I’ve said before that I love Powerless, and that’s true. I really wish it had gotten a second season. But I think part of the reason it didn’t was the same reason so many other DC properties are polarizing: executive meddling.
Powerless got screwed hard, to the point where Ben Queen, the original showrunner, left due to creative differences. He was replaced by Patrick Schumacker and Justin Halpern, the premise of the show was completely changed from what it was initially sold as, and the already filmed pilot was reworked practically from scratch. The point was supposed to be a city without a major hero, focusing on regular people that try to do good without spandex. The show we got wasn’t about trying to do good so much as just a decent person living her life and doing her job.

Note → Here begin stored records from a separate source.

Relaxed structures from a DFT study of Ta at the coincidence interface of Ru(0001) with bcc Ta(110)

They can include metastable forms and reference structures, such as a clean host or a free molecule. Learned potentials proposed many of the starting structures, and made any amorphous part.

A periodic cell (Ru83Ta41), relaxed in r2SCAN with the first 22 atoms held:
124
Lattice="-4.0563 7.0257 0 -6.7605 -7.0257 0 -0.5443 -0.341 24.4468" pbc="T T T"
Ta -5.84 -5.061 20.402
Ta -8.843 -3.606 20.443
Ta -6.482 -2.196 20.449
Ta -9.472 -0.865 20.43
Ta -4.063 -0.865 20.43
Ta -7.08 0.648 20.432
Ta -1.671 0.648 20.432
Ta -4.488 1.965 20.402
Ta -7.491 3.42 20.443
Ta -5.131 4.83 20.449
Ru -6.695 -4.581 22.696
Ru -5.197 -2.349 22.712
Ru -7.977 -2.241 22.729
Ru -2.569 -2.241 22.729
Ru -9.255 0.135 22.736
Ru -3.846 0.135 22.736
Ru -7.994 2.344 22.735
Ru -2.585 2.344 22.735
Ru -5.344 2.445 22.696
Ru -3.846 4.677 22.712
Ru -6.494 -0.021 22.759
Ru -1.085 -0.021 22.759
Ru -6.041 -5.84 0.424
Ru -7.424 -3.499 0.419
Ru -4.712 -3.522 0.412
Ru -8.757 -1.154 0.417
Ru -6.04 -1.187 0.422
Ru -3.35 -1.153 0.416
Ru -7.373 1.165 0.441
Ru -4.69 1.185 0.425
Ru -1.965 1.164 0.44
Ru -6.073 3.526 0.418
Ru -3.36 3.503 0.411
Ru -4.687 5.838 0.423
Ru -6.053 -4.282 2.528
Ru -4.689 -1.955 2.522
Ru -7.399 -1.948 2.529
Ru -1.992 -1.947 2.523
Ru -8.745 0.395 2.526
Ru -6.038 0.387 2.53
Ru -3.338 0.395 2.525
Ru -0.63 0.386 2.526
Ru -7.403 2.735 2.524
Ru -4.702 2.744 2.527
Ru -1.995 2.734 2.524
Ru -3.336 5.07 2.521
Ru -6.046 -5.849 4.657
Ru -7.399 -3.511 4.671
Ru -4.695 -3.508 4.674
Ru -8.751 -1.167 4.666
Ru -6.042 -1.166 4.668
Ru -3.341 -1.167 4.664
Ru -7.398 1.176 4.666
Ru -4.692 1.18 4.663
Ru -1.991 1.172 4.663
Ru -6.048 3.514 4.673
Ru -3.344 3.518 4.669
Ru -4.693 5.858 4.663
Ru -6.03 -4.29 6.802
Ru -7.387 -1.951 6.81
Ru -4.68 -1.953 6.805
Ru -1.978 -1.953 6.805
Ru -8.745 0.402 6.792
Ru -6.056 0.413 6.795
Ru -3.344 0.39 6.805
Ru -0.642 0.401 6.8
Ru -7.402 2.739 6.83
Ru -4.687 2.739 6.821
Ru -2 2.74 6.803
Ru -3.342 5.073 6.801
Ru -6.047 -5.859 8.905
Ru -7.397 -3.533 8.905
Ru -4.706 -3.488 8.936
Ru -8.737 -1.169 8.871
Ru -3.306 -1.179 8.894
Ru -6.024 -1.145 8.896
Ru -7.427 1.173 8.936
Ru -4.697 1.17 8.915
Ru -2.014 1.188 8.911
Ru -6.042 3.508 8.929
Ru -3.338 3.541 8.928
Ru -4.686 5.868 8.908
Ta -7.235 -2.034 11.029
Ru -0.698 0.468 11.027
Ru -5.977 -4.39 11.103
Ru -4.592 -1.884 11.078
Ru -8.8 0.322 11.069
Ru -3.386 0.352 11.055
Ru -6.097 0.499 11.066
Ru -4.644 2.685 11.066
Ru -7.444 2.769 11.079
Ru -2.043 2.768 11.093
Ru -5.919 5.004 11.081
Ru -3.311 5.142 11.059
Ta -6.048 2.707 13.348
Ta -7.407 -4.318 13.358
Ta -4.996 -2.962 13.375
Ta -2.638 -1.467 13.387
Ta -10.873 -0.153 13.366
Ta -5.469 -0.18 13.379
Ta -8.444 1.323 13.387
Ta -3.053 1.322 13.381
Ta -3.654 4.07 13.367
Ta -8.07 -1.456 13.494
Ta -5.924 -5.003 15.737
Ta -8.888 -3.639 15.747
Ta -9.452 -0.805 15.74
Ta -4.041 -0.807 15.736
Ta -1.584 0.585 15.742
Ta -4.575 2.017 15.733
Ta -7.529 3.401 15.734
Ta -5.13 4.814 15.745
Ta -6.474 -2.215 15.771
Ta -6.983 0.59 15.758
Ta -7.391 -4.331 18.061
Ta -4.985 -2.905 18.076
Ta -7.947 -1.529 18.081
Ta -2.538 -1.526 18.074
Ta -10.939 -0.099 18.073
Ta -5.53 -0.097 18.076
Ta -8.487 1.304 18.08
Ta -3.077 1.303 18.071
Ta -6.041 2.697 18.053
Ta -3.637 4.12 18.078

Schumacker and Halpern claimed they didn’t want to stick with the insurance company setting because the characters winning would mean someone getting screwed out of money, which could be a fair point, except I don’t think that it’s true – from the original trailer and what I’ve heard about the pilot, it was about Emily fighting back against a boss that wanted to them to screw over their clients and trying to actually help people. In the trailer, she pointed out that Wonder Woman is technically a demigod, so denying the claim as an act of god would be a grey area. It would have been a great plot.

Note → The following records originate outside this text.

Relaxed structures: P213 RuSi(100) on Fd-3m Ge(111)

3 cells of RuSi(100) on 5 of Ge(111), with [011] along [1-21]; the film is strained by +4.2% and +0.3% in the plane and −2.3% along its normal. The learned potential PET-MAD placed the film on the substrate, for up to three pairs of terminations. DFT then relaxed up to 6 Å on each side of the interface, with the rest of the substrate held and the rest of the film rigid, and the same atoms of each slab alone.

The strained slab of P213 RuSi(100) alone (60 Ru and 60 Si atoms), relaxed in r2SCAN+rVV10:
120
Lattice="0 6.9296 0 -10.002 -3.4648 0 0 0 34.56" pbc="T T F"
Ru -9.481 -1.891 6.602
Ru -6.147 1.573 6.602
Ru -2.813 5.038 6.602
Si -3.891 0.324 6.666
Si -7.225 3.789 6.666
Si -0.557 3.789 6.666
Si -7.879 -0.11 7.301
Si -1.211 -0.11 7.301
Si -4.545 3.355 7.301
Ru -5.524 -1.309 7.503
Ru -8.858 2.156 7.503
Ru -2.19 2.156 7.503
Ru -7.872 -2.192 8.788
Ru -4.537 1.272 8.788
Si -6.83 2.21 8.792
Si -0.162 2.21 8.792
Ru -1.204 4.737 8.788
Si -3.496 5.675 8.792
Si -6.218 -0.703 9.676
Si -9.552 2.762 9.676
Si -2.884 2.762 9.676
Ru -8.711 0.405 9.804
Ru -2.043 0.405 9.804
Ru -5.377 3.87 9.804
Ru -9.608 -2.14 10.987
Ru -6.274 1.324 10.987
Ru -2.94 4.789 10.987
Si -4.01 0.427 11.116
Si -7.344 3.892 11.116
Si -0.676 3.892 11.116
Si -7.926 -0.142 11.97
Si -1.258 -0.142 11.97
Si -4.592 3.323 11.97
Ru -5.442 -1.265 12.083
Ru -8.776 2.2 12.083
Ru -2.108 2.2 12.083
Ru -7.898 -2.162 13.278
Ru -4.564 1.303 13.278
Ru -1.23 4.767 13.278
Si -6.819 2.184 13.42
Si -0.151 2.184 13.42
Si -3.485 5.649 13.42
Si -6.244 -0.698 14.264
Si -9.578 2.766 14.264
Si -2.909 2.766 14.264
Ru -8.726 0.426 14.38
Ru -2.058 0.426 14.38
Ru -5.392 3.891 14.38
Ru -9.601 -2.146 15.575
Ru -6.267 1.318 15.575
Ru -2.933 4.783 15.575
Si -4.011 0.438 15.713
Si -7.345 3.903 15.713
Si -0.677 3.903 15.713
Si -7.926 -0.142 16.564
Si -1.258 -0.142 16.564
Si -4.592 3.323 16.564
Ru -5.442 -1.265 16.676
Ru -8.776 2.2 16.676
Ru -2.108 2.2 16.676
Ru -7.898 -2.162 17.871
Ru -4.564 1.303 17.871
Ru -1.23 4.767 17.871
Si -6.819 2.184 18.013
Si -0.151 2.184 18.013
Si -3.485 5.649 18.013
Si -6.244 -0.698 18.858
Si -9.578 2.766 18.858
Si -2.909 2.766 18.858
Ru -8.726 0.426 18.973
Ru -2.058 0.426 18.973
Ru -5.392 3.891 18.973
Ru -9.601 -2.146 20.168
Ru -6.267 1.318 20.168
Ru -2.933 4.783 20.168
Si -4.011 0.438 20.307
Si -7.345 3.903 20.307
Si -0.677 3.903 20.307
Si -7.926 -0.142 21.157
Si -1.258 -0.142 21.157
Si -4.592 3.323 21.157
Ru -5.442 -1.265 21.27
Ru -8.776 2.2 21.27
Ru -2.108 2.2 21.27
Ru -7.898 -2.162 22.464
Ru -4.564 1.303 22.464
Ru -1.23 4.767 22.464
Si -6.819 2.184 22.606
Si -0.151 2.184 22.606
Si -3.485 5.649 22.606
Si -6.247 -0.691 23.436
Si -9.581 2.774 23.436
Si -2.913 2.774 23.436
Ru -8.717 0.411 23.569
Ru -2.049 0.411 23.569
Ru -5.383 3.876 23.569
Ru -9.599 -2.131 24.755
Ru -6.265 1.334 24.755
Ru -2.931 4.798 24.755
Si -4.013 0.472 24.892
Si -7.347 3.937 24.892
Si -0.679 3.937 24.892
Ru -5.467 -1.226 25.751
Si -7.895 -0.179 25.754
Si -1.227 -0.179 25.754
Ru -8.801 2.239 25.751
Ru -2.133 2.238 25.751
Si -4.561 3.286 25.754
Ru -7.942 -2.277 27.08
Ru -4.608 1.188 27.08
Ru -1.274 4.653 27.08
Si -3.47 -1.183 27.218
Si -6.803 2.282 27.218
Si -0.136 2.282 27.218
Si -6.291 -0.655 27.911
Ru -8.453 0.531 27.915
Ru -1.785 0.531 27.915
Si -9.625 2.81 27.911
Si -2.957 2.81 27.911
Ru -5.119 3.996 27.915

Here’s the thing about sitcoms: they’re usually not plotted nearly as well as dramas. Sure, there are exceptions (The Good Place!) that hit the ground running and have a planned arc and don’t have much early installment weirdness, but most of the time? That’s not true. Sitcoms are, by nature, episodic. Most of them strictly obey the idea of the status quo being God, because if they change it, the premise completely changes. Because of this, it leaves room to change elements that don’t resonate with people. That doesn’t work when a plot element or characterization is necessary for the overall arc of the show.
Parks and Recreation was frequently at risk of cancellation in its early years, and you know what? I totally get it. It didn’t find its stride until season two. It took me months to actually get through that first, very short season, because as much as people promised me it got better, as much as I laughed at the quotes I’d seen, it started off painfully cringy. The rest of it isn’t! It has so much heart, so many genuinely funny jokes, that only emerged once the writers decided Leslie should be a less cringy, more competent worker that’s endearing because of her earnestness and hard work. It would have been such a loss for those seasons to have never been made.
Powerless deserved more time to find itself. Sadly, I think it would have got a second season…had it stuck to the original premise. What Powerless ended up being was something similar that crossed Better Off Ted with some aspects of certain Community episodes – and not the best parts of either. We’re talking a tech company filled with characters that rarely seem to actually like each other. We see in the trailer that the unaired pilot had characters that actually liked each other, which is hugely refreshing compared to the “the cynical characters hate the enthusiastic, optimistic newcomer and make lots of meanspirited jokes at her expense” in the version that aired.
I liked it. I thought it was enjoyable. But in stripping away the “woman that wants to help people working at an insurance company in a world with superheroes” angle, a lot of the sincerity and uniqueness was pulled away, leaving it just a series of jokes and nudges to the to more well known elements of the DC universe. It stopped being its own, self sustaining story in favour of being a gimmick. In a weird way, that’s the part that most reminded me of Community.
Community used to be very, very good. It was clever and enjoyable, but somewhere along the line, it got kind of self congratulatory. A weird thing to call a sitcom, right? But that’s what it felt like. It got caught up in how smart it considered itself, and started getting annoyingly meta. Where it used to involve a lot of loving homages to different genres with occasional lampshading of tropes, as the show progressed, practically nothing could happen without a wink-wink-nudge-nudge-see-what-we-did-there. It was still pretty good by the end. But more sincerity – and episodes of characters being nice to each other, rather than fighting – wouldn’t have hurt, just like with Powerless.
It’s not likely, but I’d love to see them try again with this. A comedy about the regular people in a world with superheros could be awesome. But I think they’d have to focus more on making it funny on its own merits than by continuing to rely upon Bruce Wayne jokes.